People the length and breadth of the country are feeding their passion for collecting – from bottles and windmills to lace and chainsaws.

Story By Genevieve Barlow

He was 12 years old, an adventurous kid on a farm 50 kilometres “from anywhere”, when his boyish curiosity took him to the farm tip. There, he discovered ceramic and other bottles, the likes of which he’d never seen before. They’d been dumped way before municipal garbage collections began. He took them home, placed them under his bed, and then Kerran Howe, the bottle collector, came to be.
The bug that bit Kerran all those years ago still bites. Now aged 50, he has 5000 rare and unusual bottles. Every fortnight or so, when conditions are right and sometimes when they’re not, Kerran and his mate David Leslie go scratching around station dumps or scuba diving in the murky waters of inland rivers near early settlement station homesteads or their sites, searching for bottles.
They are collectors. Across Australia swarms of seekers just like them are scouring every nook and cranny for that elusive extra object. “We scuba dive with steel probes,” says Kerran, a Deniliquin-based merchandise manager for Landmark. “When we hit a bottle, it makes a sound like an echo. That’s when we dig it out. Most of the bottles we find in the rivers are whole, whereas on land there are a lot of breakages.”
Collecting in rural Australia appears, anecdotally at least, to have taken off since the 1960s, when the nation became wealthy enough to have spare time and when those old enough not to have lived through the labour-intensive eras of steam engines and hand-operated gizmos began to appreciate the simplicity and sophistication of Australia’s early European ingenuity. Others just got nostalgic for old times or loved things, sometimes beautiful, but often not. And others just got loaded with stuff. Such as Helen Walters.

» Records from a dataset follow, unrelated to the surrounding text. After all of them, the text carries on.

Estimates, from a fitted model

For each compound: ML-estimated electron affinity [eV]; ML-estimated formation enthalpy [eV/at.]; ML-estimated bulk modulus [GPa]; ML-estimated highest zone-center phonon frequency [cm⁻¹]
BeH₆O₄, 1.72 -1.43 31 3809
Na2GeTe4, 3.97 -0.51 17 255
Sr3In3AsP4, 3.25 -0.86 53 315
H₈O₁₀, 3.38 -0.37 11 3089
Li₃Sb₂Br₃Cl₁₀, 4.93 -1.20 12 391
Al₂InAsP₂, 4.02 -0.56 77 432
In4As3P, 4.59 -0.31 61 303
TlP (thallium phosphide), 4.00 0.00 55 297
MoO₂.₅₅N₀.₄₅, 5.41 -1.68 43 1147
cesium potassium phosphide CsK₂P, 0.87 -0.40 18 164
AgSnSbTe₃, 4.23 -0.18 37 157
CdHg4C6Cl6Br4N6, 3.31 -0.14 12 1755
BrCl (bromine chloride) (Cmc2₁), 4.28 -0.11 7.3 416
rubidium copper sulfide Rb₁.₈Cu₀.₂S, 0.68 -1.14 20 261
IF (iodine(I) fluoride), 4.66 -0.87 12 415
SnH₅CN₂Cl₃, 3.41 -0.49 11 3040
Pa3̄ OsS₁.₉₁Se₀.₀₄, 4.92 -0.51 220 483
B2Se3, 3.48 -0.23 18 903
AgSmBi4Se8, 4.59 -0.59 46 187
cesium rubidium bromide Cs₀.₅Rb₀.₅Br (Fm3̄m), 0.61 -2.06 14 91.6
sodium gallium antimonide Na₉GaSb₄, 2.46 -0.50 23 235
zirconium tungsten nitride Zr₃WN₆, 3.40 -1.33 220 865
Ir0.67Te1.85S0.15, 4.31 -0.32 90 261
NaBr₀.₅Cl₀.₅, 0.87 -2.00 23 174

Estimates, from a fitted model

# ML-estimated melting point [K]; ML-estimated volume per atom [Å³]; ML-estimated Young's modulus [GPa]; ML-estimated Debye temperature θ_D [K]
Rb3Hg2Cl7 = 620, 31, 16.7, 133
YC10 = 2200, 9.4, 286, 699
Ga2PdS4 = 1300, 21, 55, 260
lead disulfide (PbS2) = 1000, 24, 63, 206
KCs2GaF6 = 1100, 18.6, 42.4, 246
In8W3 = 1300, 21, 135, 245
Rb2GeCl6 (Fm-3m) = 740, 27, 16.9, 166
LaYTiO5 = 2200, 14.0, 172, 466
Mg3Zr = 1200, 22, 82, 385
Hg2IrBr7 = 580, 30, 20.0, 110
FeHBr4 = 430, 27, 16.6, 135
Hf3Ag9BiTe12 = 1000, 29, 32.3, 136
Ba2As0.55Sb1.45S5 = 1100, 28, 42.2, 211
sulfur(IV) chloride (SCl4) = 250, 28, 10.9, 151
Bi6Al4Te15 = 930, 32, 42.2, 162
S5Ga3 = 1400, 21, 64, 309
Sn2SbO2I3 = 730, 29, 29.2, 147
Ca3H3RhF6 = 1100, 12.3, 78, 404
TlBr(CN)4 = 410, 19.4, 12.7, 145
Ge8Rh3 = 1200, 16.6, 166, 363
Eu2Al = 1000, 33, 40.6, 177
Cs3SmI6 (Fm-3m, cubic) = 970, 52, 12.6, 94.2
IAl12 = 960, 19.2, 88, 391
K3La2H9 = 990, 17.0, 40.5, 310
Sr2Cu4AlGe3 (P-4m2, tetragonal); ML-DFT-r2SCAN; plasmonic quality factor −ε1/ε2 at 633 nm: 0.66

ML estimates for known or invented materials (not simulated directly):

Calculations on the F-43m BAs(110)/Pm-3m LaAlO3(110) interface, coincidence cell 2 with ML-r2SCAN+rVV10 with HSE06 band edges yield a valence offset (film less substrate) of 3.89 eV. Calculations on Sc2Rh12Ge7 in P-3, No. 147 with ML-DFT (r2SCAN) yield a plasma frequency of 2.16 eV.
Estimates, from a fitted model

compound | ML-estimated incompressibility [GPa]
NiBaSbF (#129) 58
Be2Yb 68
Li2TeBr6 17
Sn6Co 66
Ti0.83Al0.17 110
In2Si2PbO8 110
Cr6Se 130
CuCdSb 69
AuZn2 110
Al2Mo2C (#194) 170
Nb3Ti2Y3Sr8O24 140
Nb3Y3Ba6K2O19 110
Os0.32Zn7.68Cu5 (I-43m) 130
Cs2BiAs2F15 14
K24Ge136 54
Cu6Fe6S11 74
SrCu(SiO3)2 80
GdGeO3 130
GeO 40
Mg0.24Mn0.76Cr2O4 200
NaCdCu2F7 58
Ir0.17Rh0.83 (#225) 280
Ga4MnPr8CaO21 140
Pd3Ag2Se 110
BaCuZn4 (R-3m) by ML-r2SCAN => cohesive energy 2.09 eV/atom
- PtS (P42/m), interstitial H: ML-DD-RSH-CAM (remark: further charges may be stable) trap level E_t − E_v (0/+) 1.2 eV
- AgNiSbS3 (P212121), manganese-for-antimony substitution (Mn_Sb): ML-hybrid DFT (HSE06) (remark: further charges may be stable) trap level E_t − E_v (0/+) 0.1 eV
# Output of a DFT surrogate for possibly hypothetical materials (not first-principles results)

Task: estimate the ML-r2SCAN+rVV10 result for C8H4CuO4NiS4 (P42/mmc).
Answer: vibrational Helmholtz energy A_vib at 600 K 56 meV/atom

Task: estimate the ML-r2SCAN+U+rVV10 result for Br7CsF18Mo5Na9 (Pmna).
Answer: vibrational Helmholtz energy A_vib at 600 K -133 meV/atom

Q: What does ML-DFT-r2SCAN give for HgO6Sn2Sr (Pmc21)?
A: The vibrational Helmholtz energy A_vib at 600 K is -77 meV/atom.

Task: estimate the ML-DFT-r2SCAN result for NbSn (I4/mmm).
Answer: vibrational Helmholtz energy A_vib at 600 K -175 meV/atom

Q: What does ML-r2SCAN+rVV10 give for AuF6Fe (P21/c)?
A: The vibrational Helmholtz energy A_vib at 600 K is -93 meV/atom.

Q: What does ML-r2SCAN+U give for Li2CoBr4 (Pnma)?
A: The vibrational Helmholtz energy A_vib at 600 K is -198 meV/atom.

Q: What does ML-r2SCAN+rVV10 give for ordered ZnSi0.5Ge0.5WN4 (P4122)?
A: The vibrational Helmholtz energy A_vib at 600 K is -14 meV/atom.

Task: estimate the ML-r2SCAN+rVV10 result for Br6KScSr (P-421c).
Answer: vibrational Helmholtz energy A_vib at 600 K -234 meV/atom

Task: estimate the ML-r2SCAN+rVV10 result for F7Ga3Se (P3m1).
Answer: vibrational Helmholtz energy A_vib at 600 K -90 meV/atom

Q: What does ML-DFT-r2SCAN give for FePTc (Pnma)?
A: The vibrational Helmholtz energy A_vib at 600 K is -77 meV/atom.

Q: What does ML-DFT-r2SCAN give for Ba3CeO12Y2Zr2 (P-3m1)?
A: The vibrational Helmholtz energy A_vib at 600 K is -93 meV/atom.

Q: What does ML-r2SCAN+U give for FeHfO6Ta (P42nm)?
A: The vibrational Helmholtz energy A_vib at 600 K is -46 meV/atom.

Q: What does ML-r2SCAN+U give for La2Nb4Al3Mo6O29 (Cm)?
A: The vibrational Helmholtz energy A_vib at 600 K is -28 meV/atom.

Task: estimate the ML-r2SCAN+U result for Mg2Mn2O5V (Immm).
Answer: vibrational Helmholtz energy A_vib at 600 K -41 meV/atom

Task: estimate the ML-DFT-r2SCAN result for ZrW2 (Fd-3m).
Answer: vibrational Helmholtz energy A_vib at 600 K -153 meV/atom

Q: What does ML-r2SCAN+rVV10 give for In2S9Sc4 (P-3c1)?
A: The vibrational Helmholtz energy A_vib at 600 K is -123 meV/atom.

Q: What does ML-DFT-r2SCAN give for O5SrTi2 (C2/m)?
A: The vibrational Helmholtz energy A_vib at 600 K is -49 meV/atom.

Q: What does ML-r2SCAN+U give for K2CoCl4 (Pnma)?
A: The vibrational Helmholtz energy A_vib at 600 K is -206 meV/atom.

Q: What does ML-r2SCAN+rVV10 give for Bi3FO2S2 (I4mm)?
A: The vibrational Helmholtz energy A_vib at 600 K is -151 meV/atom.

Q: What does ML-DFT-r2SCAN give for Bi2CuSe4 (I4cm)?
A: The vibrational Helmholtz energy A_vib at 600 K is -231 meV/atom.

Task: estimate the ML-r2SCAN+rVV10 result for AgBaTe3Y (Cmcm).
Answer: vibrational Helmholtz energy A_vib at 600 K -242 meV/atom

Task: estimate the ML-r2SCAN+rVV10 result for I4NbORb (C2).
Answer: vibrational Helmholtz energy A_vib at 600 K -224 meV/atom

Q: What does ML-DFT-r2SCAN give for Ba6Ga2Zn (Immm)?
A: The vibrational Helmholtz energy A_vib at 600 K is -291 meV/atom.

Task: estimate the ML-r2SCAN+rVV10 result for Sr2SeS (R-3m).
Answer: vibrational Helmholtz energy A_vib at 600 K -179 meV/atom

# ML estimates for materials that may not exist (not simulated directly)

We ran ML-r2SCAN on BaSc2CdTe5 in #19 and found that its isotopically pure average lattice thermal conductivity at room temperature (r2SCAN, BTE) is 0.7 W m-1 K-1.
When Ba2Sc10Ga2Ag2Se21 in #2 is calculated with ML-r2SCAN, the electron band mass is 1.1 mₑ.
We ran ML-HSE06+SOC on In0.625Ga0.375As0.6875P0.3125/Al0.4375Ga0.5625As0.4375Sb0.5625 on InP(001) (remark: this method failed a lab check) and found that its electron barrier from In0.625Ga0.375As0.6875P0.3125 into Al0.4375Ga0.5625As0.4375Sb0.5625 is 0.9 eV.
We ran ML-r2SCAN+rVV10 on ordered WSe0.8S1.2 in #160 (remark: without LO-TO splitting) and found that its maximum zone-center phonon frequency (no LO-TO splitting) is 442 cm-1.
CsEuCr2O8 (P-3m1, #164) by ML-r²SCAN -> hole effective mass 10 m0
RhNiCuGe [No. 216] | ML-DFT-r2SCAN | imaginary part of the interband dielectric function at 3 eV 10.1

{"compound": "SrSbF5", "space_group": "C2/c", "method": "ML-r²SCAN+U", "Debye temp. [K]": 260}
{"compound": "lanthanum gallium silicide La2GaSi", "space_group": "Amm2", "method": "ML-r2SCAN", "Debye temp. [K]": 286}
{"compound": "Co2MoF8", "space_group": "C2/m", "method": "ML-r²SCAN+U", "Debye temp. [K]": 358}
{"compound": "sodium copper oxide NaCu3O2", "space_group": "P-3m1", "method": "ML-r2SCAN", "Debye temp. [K]": 268}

Estimates, from a fitted model

For each compound: ML-estimated mean atomic volume [Å³]; ML-estimated Debye characteristic temperature [K]; ML-estimated thermal conductivity [W/(m K)]
MnGaO3 = 10.31 553 6.5
PtMgF6 = 12.26 324 3.49
Cu5H4Ge5Cl13N = 21.3 192 0.74
RbCuHMoO5 = 14.59 273 1.71
Ni4Zn3As6O24 = 11.74 432 3.70
MnAgC3P3O = 19.48 241 3.22
SmHF10B2 [P21/m] = 12.39 272 1.63
PtGaPd [P63/mmc] = 14.56 255 25.5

* KGeON in P212121: ML-hybrid DFT (HSE06) estimated E_gap 4.3 eV
* hexagonal HgCdTe₂ in P6̄2m, #189: ML-r2SCAN+rVV10, without spin-orbit coupling, over all directions average electron effective mass 0.07 m_0
* amorphous lanthanum hafnium oxynitride (La₀.₆₁Hf₀.₃₉O₁.₀₇₁N₀.₄₁₆): ML-r2SCAN with HSE06's shift (remark: a learned potential made the glass; this method failed a lab check) estimated optical band gap (Tauc) 3.4 eV
* monoclinic Ba₅(BiO₃)₃F in Cm, #8: ML-DFT (r2SCAN) heat of formation -2.4 eV atom⁻¹
* tetragonal CaSb₂O₄ in P4₂/mbc, #135, at 300 K: ML-DFT (r2SCAN) isotopically pure κ_ph 2.7 W/m·K
* CoAuS2 in R-3m: ML-hybrid DFT (HSE06) electronic contribution to the dielectric constant 11
* Cu5Ir8Rh3 in P-3m1: ML-DFT-PBEsol electron-phonon resistivity at 300 K 11 μΩ-cm
* GaP₀.₃₇₅As₀.₆₂₅/Al₀.₅Ga₀.₅As₀.₇₅P₀.₂₅, (001) orientation, at the in-plane lattice constant of InP: ML-HSE06 + spin-orbit coupling (remark: this method failed a lab check) E_c(Al₀.₅Ga₀.₅As₀.₇₅P₀.₂₅) - E_c(GaAs₀.₆₂₅P₀.₃₇₅) 0.2 eV
* orthorhombic Cs₂CuBr₃(100) surface in Pnma, #62, from the bulk band edges: ML-hybrid DFT (HSE06) ionization potential 4.8 eV
* LaCrO₃(100) deposited on cubic ZnS(110): ML-r2SCAN+rVV10 (remark: this method failed a lab check) work of separation 1.3 J/m2
* YCu₅ contact to AlN(101̄0): ML-r2SCAN with HSE06 band edges (remark: this method failed a lab check) Schottky barrier Φ_n 2.6 eV
* cubic Zr₂Ir₆Ti(111) surface in Fm3̄m, #225: ML-DFT (r2SCAN) work function Φ 4.9 eV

# Values estimated by a neural network for real and hypothetical materials (not calculations)

aluminum containing dissolved gold at 650 kelvin
functional: ML-r2SCAN
Gibbs free energy of grain boundary segregation: -0.44 eV

platinum containing dissolved indium at 450 kelvin
functional: ML-r2SCAN
Gibbs free energy of grain boundary segregation: -0.20 eV

copper containing dissolved technetium at 900 kelvin
functional: ML-r2SCAN
Gibbs free energy of grain boundary segregation: -0.29 eV

molybdenum containing dissolved cobalt at 600 kelvin
functional: ML-r2SCAN
Gibbs free energy of grain boundary segregation: -1.05 eV

Tc in Ir at 750 K
functional: ML-r2SCAN
Gibbs free energy of grain boundary segregation: -0.06 eV

copper containing dissolved scandium at 900 kelvin
functional: ML-r2SCAN
Gibbs free energy of grain boundary segregation: -0.78 eV

titanium containing dissolved thallium at 850 kelvin
functional: ML-r2SCAN
Gibbs free energy of grain boundary segregation: -0.33 eV

platinum containing dissolved osmium at 600 kelvin
functional: ML-r2SCAN
Gibbs free energy of grain boundary segregation: 0.01 eV

rhodium containing dissolved antimony at 550 kelvin
functional: ML-r2SCAN
Gibbs free energy of grain boundary segregation: -0.68 eV

copper containing dissolved indium at 450 kelvin
functional: ML-r2SCAN
Gibbs free energy of grain boundary segregation: -0.57 eV

Ir in Al at 650 K
functional: ML-r2SCAN
Gibbs free energy of grain boundary segregation: -0.63 eV

I in Au at 550 K
functional: ML-r2SCAN
Gibbs free energy of grain boundary segregation: -0.71 eV

copper containing dissolved antimony at 800 kelvin
functional: ML-r2SCAN
Gibbs free energy of grain boundary segregation: -0.71 eV

cobalt containing dissolved palladium at 450 kelvin
functional: ML-r2SCAN
Gibbs free energy of grain boundary segregation: -0.32 eV

nickel containing dissolved carbon at 450 kelvin
functional: ML-r2SCAN
Gibbs free energy of grain boundary segregation: -0.82 eV

palladium containing dissolved bismuth at 800 kelvin
functional: ML-r2SCAN
Gibbs free energy of grain boundary segregation: -0.38 eV

copper containing dissolved beryllium at 750 kelvin
functional: ML-r2SCAN
Gibbs free energy of grain boundary segregation: -0.40 eV

gold containing dissolved mercury at 450 kelvin
functional: ML-r2SCAN
Gibbs free energy of grain boundary segregation: -0.27 eV

Hg in Mo at 600 K
functional: ML-r2SCAN
Gibbs free energy of grain boundary segregation: -1.28 eV

tungsten containing dissolved gallium at 550 kelvin
functional: ML-r2SCAN
Gibbs free energy of grain boundary segregation: -1.01 eV

nickel containing dissolved hydrogen at 900 kelvin
functional: ML-r2SCAN
Gibbs free energy of grain boundary segregation: -0.26 eV

Tl in Co at 500 K
functional: ML-r2SCAN
Gibbs free energy of grain boundary segregation: -0.93 eV

cobalt containing dissolved hydrogen at 600 kelvin
functional: ML-r2SCAN
Gibbs free energy of grain boundary segregation: -0.22 eV

Ta in Ti at 750 K
functional: ML-r2SCAN
Gibbs free energy of grain boundary segregation: -0.21 eV

ruthenium containing dissolved oxygen at 800 kelvin
functional: ML-r2SCAN
Gibbs free energy of grain boundary segregation: -1.42 eV

gold containing dissolved selenium at 600 kelvin
functional: ML-r2SCAN
Gibbs free energy of grain boundary segregation: -0.47 eV

Sb in Pd at 600 K
functional: ML-r2SCAN
Gibbs free energy of grain boundary segregation: -0.36 eV

silver containing dissolved antimony at 450 kelvin
functional: ML-r2SCAN
Gibbs free energy of grain boundary segregation: -0.19 eV

Re in Cu at 700 K
functional: ML-r2SCAN
Gibbs free energy of grain boundary segregation: -0.26 eV

Hf solute in hcp Co at 700 K
functional: ML-r2SCAN
Gibbs free energy of grain boundary segregation: -0.67 eV

platinum containing dissolved magnesium at 650 kelvin
functional: ML-r2SCAN
Gibbs free energy of grain boundary segregation: 0.04 eV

Properties predicted by machine learning for real and hypothetical materials (not calculations)

| formula | space group | case | theory | remark | result |
|---|---|---|---|---|---|
| monoclinic NaLiThS3 | P2_1/m | (110) slab | an ML model of the study of adsorption in HSE06+D4 (starting from r²SCAN's structures) | - | adsorption energy E_ads of OH calculated using HSE06 with the D4 dispersion correction 0.7 eV |
| amorphous Ge51Se39Te10 | - | - | ML-r²SCAN+rVV10 | a learned potential made the glass | formation energy E_f -0.1 eV per atom |
| amorphous B2O3-Al2O3-TiO2-SiO2 (molar ratio 27.6:21.6:32.8:17.9) | - | - | ML-r²SCAN+rVV10 | a learned potential made the glass | formation energy E_f -2.9 eV per atom |
| rhombohedral Hf2Zr2Zn2C3 | R-3m | (0001) slab | ML-BEEF-vdW, on RPBE's structures | - | ΔE_ads of O* (DFT, BEEF-vdW) -0.6 eV |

Predictions of a model fitted to DFT for known or invented materials:

Q: What does ML-r2SCAN+rVV10 give for amorphous Hf84Ta16 oxynitride with 41% N (remark: a learned potential made the glass)?
A: The density is 9.94 g/cm3.

Task: estimate the ML-r2SCAN+rVV10 result for amorphous magnesium silicon phosphorus oxide (Si/(Mg+Si+P) = 0.4, P/(Mg+Si+P) = 0.17) (remark: a learned potential made the glass).
Answer: density 2.67 g/cm3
crystal; symmetry; system; theory; remark; result
SrPb₃S₄; P4/mmm, No. 123; -; ML-r2SCAN+rVV10; -; formation energy -1.1 eV per atom
BaSi₆ON₈; Imm2, No. 44; Mn-on-Si substitution (Mn_Si); ML-r2SCAN with HSE06 band edges; further charges may be stable; transition level above valence band (+1/0) 1.6 eV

ML estimates for materials that may not exist.

crystal & space group & case & theory & remark & result \\
\hline
trigonal FeIn$_{3}$Ga$_{6}$O$_{12}$N$_{2}$ & #156 & temperature: 300 & ML-DFT-r2SCAN & - & mean lattice thermal conductivity with one isotope of each element at 300 K by the Boltzmann equation in r2SCAN 18.9 W/(m K) \\
a-Ga$_{0.04}$Sb$_{0.4}$Se$_{0.56}$ & - & - & ML-r2SCAN+rVV10 & a learned potential made the glass & formation energy -0.21 eV/atom \\
RbNb5O13 & Pbcm & - & ML-DFT-r2SCAN & - & hole mass 7.1 m_e \\
junction between gallium antimonide and CdTe$_{0.375}$S$_{0.625}$, coherently strained to (001)-oriented GaSb & - & - & ML-HSE06 + SOC & this method failed a lab check & hole barrier from the first layer into the second 1.12 eV \\
monoclinic samarium sesquitelluride (Sm$_{2}$Te$_{3}$) & #12 & - & ML-DFT-HSE06 & 4f levels left out & predicted band gap 1.15 eV \\
hexagonal BaCo$_{12}$O$_{19}$ & #194 & - & an ML model of a calculation of effective masses (r2SCAN on HSE06's structure, without spin-orbit coupling) & - & mean hole mass 11.0 mₑ \\
monoclinic Ca$_{2}$CdRuO$_{6}$ & #14 & - & ML-DFT-r2SCAN & - & plasma frequency 0.77 eV \\
KSc(CO3)2 & I-42d & at 300 K & ML-DFT-r2SCAN & - & isotopically pure lattice thermal conductivity 1.25 W/(m K) \\
CuAu-I-type platinum manganese (101)/trigonal gallium phosphate (0001) interface & - & - & ML-r2SCAN+rVV10 with HSE06 band edges & this method failed a lab check & electron barrier 2.45 eV \\
Pt$_{3}$Ru/a-Al$_{2}$O$_{3}$ stack & - & - & ML-DFT-r2SCAN & a learned potential made the glass & unrelaxed work of separation 1.30 J/m² \\
monoclinic Sc$_{2}$Al$_{3}$Si$_{2}$ & #12 & - & ML-r2SCAN, quasi-harmonic to first order & - & mean linear thermal expansion at 300 K by r2SCAN 11.4 10⁻⁶/K \\
monolayer InSe on Re(0001) & - & - & ML-r2SCAN+rVV10 & - & unrelaxed work of separation 2.33 J/m² \\
grossite calcium dialuminate (110)/cubic zinc sulfide (110) heterostructure & - & - & ML-r2SCAN+rVV10 with HSE06 band edges & - & valence offset (film less substrate) -1.77 eV \\
monoclinic Ba$_{12}$Pd$_{5}$Ag (112) surface & #12 & - & ML-DFT-r2SCAN & - & work function 2.37 eV \\
EuSi & Cmcm & (021) surface & ML-r2SCAN+rVV10 & - & work function 2.39 eV \\
tetragonal Ca$_{2}$Pd$_{7}$AlAs$_{3}$ (114) surface & #119 & - & ML-DFT-r2SCAN & - & surface energy 1.08 J/m² \\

When her husband died four years ago in a car crash, the Australian-made windmills he’d begun collecting 10 years previously fell to Helen to look after. “I had an interest in them but not as much as he did,” Helen says. “He’d just completed publishing an issue of The Windmill Journal when he died. Windmills were just a passion with him and he’d had this idea to display them on short towers so people could see how they worked. Normally they’re so high up you can’t see that.” Helen now curates the largest public collection of windmills in the Southern Hemisphere at the volunteer-run Morowa Museum, 160km inland from Geraldton, WA. Forty-six are displayed and there’s one at each entry to Morowa. They’re set out by year of production, showing progress from open geared (which required someone to climb and oil them) to oil-bath types. “We do want more and we’re always on the lookout for every type made in Australia,” Helen says.